TASK DESCRIPTION =
Answer with one number only: how many lines in this material contain the word "diffraction"?

___ WORKING DATA ___

DFT results

1. IrNi3Si8 [R-3m], +1.2% biaxial strain in the (0001) plane: GGA-PBE volume 14.2 Å³/atom
2. TiPS3 [R-3, no. 148]: PBE+D3(BJ) volume 18.1 Å³/atom
3. Mo2Ba3O7 [I4/mmm, no. 139], -2% biaxial strain in the (110) plane: PET-OMAD-S (machine-learned potential) volume 14.0 Å³/atom
4. Ga10PtEu2 [I4/mmm, no. 139]: PBE+U volume 20.5 Å³/atom
5. Zr2TaN3 [I4/mmm, no. 139]: GGA-PBEsol volume 11.3 Å³/atom
6. α-quartz silicon dioxide [P3_221, no. 154]: CHGNet 0.3.0+D3(BJ) (machine-learned potential) volume 12.7 Å³/atom [experiment: volume = 12.55 Å³/atom (diffraction)]
7. In2ScBN4 [P3m1, no. 156]: r²SCAN volume 13.1 Å³/atom
8. ordered Ta0.6Nb0.4C [C2/m, no. 12], -1.2% biaxial strain in the (001) plane: PET-OMat-S (machine-learned potential) volume 11.1 Å³/atom
9. PbTiO3 [P4mm]: r²SCAN volume 12.9 Å³/atom [experiment: volume = 12.67 Å³/atom (158 K, diffraction)]
10. Th2P2SeS [P2_1/m, no. 11]: MACE-MPA-0 (machine-learned potential) volume 22.1 Å³/atom
11. NiHfGe2 [Pmc2_1, no. 26], +0.5% biaxial strain in the (001) plane: GGA-PBE volume 16.6 Å³/atom
12. Pd7Se2 [P2_1/c, no. 14], -3.6% biaxial strain in the (010) plane: PET-OMat-S (machine-learned potential) volume 15.8 Å³/atom [experiment: unstrained Pd7Se2 (P21/c): volume = 15.45 Å³/atom (diffraction)]
13. niobium mononitride [Fm-3m, no. 225]: DFT-LDA volume 10.4 Å³/atom [experiment: volume = 10.47 Å³/atom (diffraction)]
14. Li4Fe4As3Bi [P4mm, no. 99], -1.6% uniaxial strain along [001]: GGA-PBEsol volume 15.0 Å³/atom
15. SrCu2N2 [P2/m], -0.75% biaxial strain in the (010) plane: GGA-PBE volume 14.2 Å³/atom
16. α-NaH2N [Fddd], +1.5% uniaxial strain along [001]: GGA-PBEsol volume 11.2 Å³/atom [experiment: unstrained NaH2N (Fddd): volume = 11.79 Å³/atom (diffraction)]
17. OsV6Ge [Pm-3, no. 200], +1.5% uniaxial strain along [110]: MACE-MPA-0 (machine-learned potential) volume 13.4 Å³/atom
18. AuCoNbY [Amm2, no. 38], at 6 GPa: MACE-MPA-0 (machine-learned potential) volume 18.1 Å³/atom
19. TiTaCo6 [P4/mmm]: GGA-PBEsol volume 11.3 Å³/atom
20. ordered W0.75Mo0.25Si2 [Cmmm, no. 65], +1% biaxial strain in the (100) plane: GGA-PBE volume 13.9 Å³/atom
21. Ga3P2Sb [Imm2, no. 44]: MACE-MPA-0 (machine-learned potential) volume 23.5 Å³/atom
22. Ti2MoFe [P2/m], +1% uniaxial strain along [001]: GGA-PBE volume 14.6 Å³/atom
23. HgCd2S3 [I-4m2, no. 119], +2% biaxial strain in the (001) plane: DFT-LDA volume 24.2 Å³/atom
24. barium iron tantalate [P4/mmm, no. 123]: CHGNet 0.3.0 (machine-learned potential) (remark: not the ground state) volume 13.9 Å³/atom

___

RESULT OF THE TASK =
5